The photos were dark as it was late in the day and because of the storm, though most of the dust had already blown over by the time I got up to the look out. It doesn't always look so yucky from up there. I'll take another one later in the same spot so you can see. I guess we live here because of employment and because its close to family, and where we came from. When we moved here Pete was working on the local council as the chief clerk/accountant. Where we lived before here (Urana) was really the end of the earth and a dying town and we wanted to get back closer to Wagga and families so Junee came up and he got the job here. In Urana there was limited schooling and the only kids who had jobs were the ones whose family's were in small business, everyone else's had to leave.
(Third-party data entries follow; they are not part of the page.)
{"compound": "Ca2SnF8", "space_group": "C2/m", "method": "DFT-LDA", "formation enthalpy [eV/atom]": -3.52}
{"compound": "In₂BAlSb₄", "space_group": "Pm", "method": "PET-MAD-S 1.6 (machine-learned potential)", "remark": "without LO-TO splitting", "ω_max(Γ) [cm⁻¹]": 480}
{"compound": "LaFBrI", "space_group": "R3m", "method": "BEEF-vdW", "remark": "doubtful", "hole effective mass (harmonic mean over directions) [m₀]": 1.022}
{"compound": "RbCsIn₂Se₄", "space_group": "P6̄m2", "method": "r2SCAN meta-GGA", "static dielectric constant κ": 13.7}
{"compound": "MgTi₂B₆", "space_group": "P6/mmm", "method": "r2SCAN meta-GGA", "ρph(300 K) in the ab plane [micro-ohm cm]": 9.666, "c-axis resistivity due to electron-phonon scattering at room temperature [micro-ohm cm]": 13.96, "e-ph coupling constant": 0.262, "electron MFP at room temperature [nm]": 15.31}
{"compound": "CsY₂TlTe₄", "space_group": "P6̄m2", "method": "r2SCAN meta-GGA", "minimum optical phonon frequency ω_min at the Γ point (imaginary modes negative) [cm⁻¹]": 29.53}
{"compound": "InAu₂Sb", "space_group": "R3̄m", "method": "HSEsol", "atomic volume [A^3/atom]": 22.2}
{"compound": "ordered In₀.₅Al₀.₅", "space_group": "Cmcm", "method": "GAM", "atomic volume [A^3/atom]": 20.9}
{"compound": "SrCaTi2SnO8", "space_group": "Cm", "method": "GGA-PBEsol", "static dielectric constant κ": 38.9}
{"compound": "cuprous chromite", "space_group": "Cmcm", "system": "+3% [100] uniaxial strain", "method": "vdW-DF-cx+U", "net magnetization [μB/atom]": 0.00}
{"compound": "Mo₂Ir", "space_group": "I4/mmm", "method": "r2SCAN meta-GGA", "formation enthalpy [eV/atom]": -0.12}
{"compound": "ordered Sn₀.₅Ge₀.₅", "space_group": "P3̄m1", "system": "under an applied pressure of 1 GPa", "method": "HSE06 hybrid DFT", "remark": "without LO-TO splitting", "ω_max(Γ) [cm⁻¹]": 249}
{"compound": "Ti₃AlC", "space_group": "Pm3̄m", "system": "-1.2% equibiaxial strain in (001)", "method": "HSE06 hybrid DFT", "calculated VBM–CBM gap [eV]": 0.00}
{"compound": "PtPd2Ga", "space_group": "Fmmm", "method": "r2SCAN meta-GGA", "mass density [g cm⁻³]": 13.36, "⟨dNN⟩ [Å]": 2.561, "lattice parameter along the a axis [Å]": 7.440, "unit-cell parameter b [Å]": 7.730, "lattice parameter c [Å]": 8.262, "mean distance d_avg of the 12 nearest atoms from the Ga site [Å]": 2.777}
{"compound": "CaAuLi", "space_group": "Imm2", "method": "OFR2", "formation enthalpy [eV/atom]": -0.51}
{"compound": "thortveitite (scandium disilicate)", "method": "r2SCAN meta-GGA", "modulus of rigidity (Hill average) [GPa]": 78.22, "Young's modulus E in the Hill approximation [GPa]": 203.8, "νH": 0.303, "polycrystalline P-wave velocity [km/s]": 9.063, "transverse sound velocity vt of the polycrystalline aggregate [km/s]": 4.819, "Debye temperature ΘD from the average sound velocity [K]": 708.9, "measured": "Young's modulus 229 GPa (beta (type C), ceramic, 300 K, nanoindentation)"}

After quite a few years at the council here he got the shits with council and quit, so the next job he got was at the jail and being where we are jobs aren't that easy to get when you are getting older.We had also bought this house and were paying it off and the kids didn't want to leave here and their school and friends. Women were frowned upon in Urana if they wanted to work and their husband had a job because they were taking jobs off locals and their kids. None of us wanted to live in the city, but it's a nice place to visit. Um! what else, real estate is cheaper than in bigger places and we wanted to be in the market. We will have this house paid off by the time we retire. Also there is a great sense of community that is absent in the city. Also being an army brat we moved towns every couple of years and being in the one place after so many years moving around is special to me as there are very few people whom I have known all my life, so this is the longest I have ever lived anywhere. (17 years.)My kids have grown up with the same people for most of their lives and dont get to run away and people know and care what happens to them here.When I was a teenager we had a posting to Singapore and things are very different there especially in the sense of valuing life. I guess that may have been because of lower incomes and over crowding. Though the lower incomes thing is not applicable the Singapore now it was back then.